BAD: When distributed, earnings from a deferred annuity are taxed not as capital gains but at much higher ordinary income tax rates. The major disparity between ordinary income tax rates and capital gains tax rates makes this a huge consideration.

OBVIOUS (and good): In some states, assets residing in an annuity contact receive protection from probate and creditors.

GOOD: Income from an annuity doesn’t count toward income tallied for the purpose of calculating taxes on Social Security benefits. “This is a fairly significant benefit tax benefit for older taxpayers,” says Ivers, noting that even income a person receives from tax-exempt municipal bonds is used in calculating the level at which one’s social security benefits are taxed. That is not the case, however, with income from a deferred annuity. That’s an important consideration, he says, for advisors with clients who might be on the verge of having their social security benefits taxed at higher levels.

BAD: Using a commercial annuity contract as a gift to a person or charity can trigger a taxable event. Thus, says Ivers, a deferred annuity “is probably not something you want to use as an asset for a gift, because if there’s gain in the contract, there’s going to be a tax hit.” From a tax-efficiency standpoint, investment vehicles such as stocks and mutual funds make better gifts, he adds.

GOOD, BAD & OBVIOUS: Investing in an annuity contract in the context of a qualified retirement plan moots the tax-deferral benefits of the annuity, since assets in qualified plans are already afforded tax deferral anyway. Still, annuities offer other features that might justify using them within a qualified retirement plan.

“Critics frequently question the value of putting an annuity, which offers tax-deferral benefits, in another tax-deferred investment such as a qualified plan or IRA. However, this argument fails to recognize the great value that annuity insurance guarantees can offer,” says Mark Mackey, president and CEO of the National Association of Variable Annuities in Reston, Va. “Annuities offer consumers the option of insuring that the pre-tax dollars they have allocated for retirement are protected against downside market risk. They also offer beneficiary protection in the form of a guaranteed minimum death benefit, and the ability to convert retirement savings into a lifetime stream of income-all of which help ensure that their hard-earned savings will be there when they, or their heirs, need them most.”
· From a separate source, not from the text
At the r²SCAN level, In<sub>3</sub>Ga<sub>2</sub>AlP<sub>6</sub> (P-4m2, No. 115) (on the lattice of In3Ga2AlAs6) shows a calculated E<sub>g</sub>^dir of 0.930 eV. According to r²SCAN, ScZrGe2As2 (P4mm) has an E<sub>f</sub> of -0.74 eV/atom. According to HSEsol, Pd4AuSn (C2/m) has an electronic density of states near the Fermi level (within about 0.2 eV) of 0.295 states/eV per atom. At the GAM level, GaAl3P2Sb2 (R3m) (+3.6% shear strain between [11-20] and [1-100]) shows an E(ε) − E(0) of 3.559 meV per atom and a tangential stress of 1.289 GPa. At the r²SCAN level, ZrTe (P-6m2) (-0.75% uniaxial strain along [11-20]) shows an electronic density of states near the Fermi level (within about 0.2 eV) of 0.142 states/eV per atom, an E(ε) − E(0) of 0.402 meV per atom and a uniaxial stress σ (positive in tension) of -0.738 GPa. According to HSE, CaIn2SnO6 (R3) (at 12 GPa) has a calculated band gap of 3.84 eV. At the GGA-PBEsol level, Y<sub>2</sub>Cu<sub>2</sub>Te<sub>3</sub>S (Cm, No. 8) shows a cell volume per atom of 24.6 Å³/atom. According to HSE, ZrAu<sub>2</sub>In (Pmmm, No. 47) has a calculated band gap of 0.00 eV.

GOOD: New combination products that bundle an annuity with long-term care insurance are poised to gain tax-favored status beginning in 2010 as a result of provisions of the Pension Protection Act enacted in 2006. Under the law, funds can be withdrawn from these so-called combo products on a tax-free basis to cover long term care expenses incurred by the contract holder. Funds that a combo annuity-LTCI contract pays out for long term care will be treated as insurance benefits, free from tax.

BAD (and obvious): Significant surrender charges and tax penalties loom for people who pull money from an annuity contract early in the contract’s accumulation phase. “If a client expects to have a need for liquidity earlier rather than later, a deferred annuity might not be the right product for them,” says Grady. “There are times when an annuity is not the right answer.”

However, taking all the above issues into consideration, the positive tax-related attributes of annuities in many cases overshadow the negatives, according to Ivers, “Annuities are good vehicles because, in the long run, the tax deferral they offer really can be beneficial enough to outweigh the disadvantages. You just have to be sure you plan carefully.”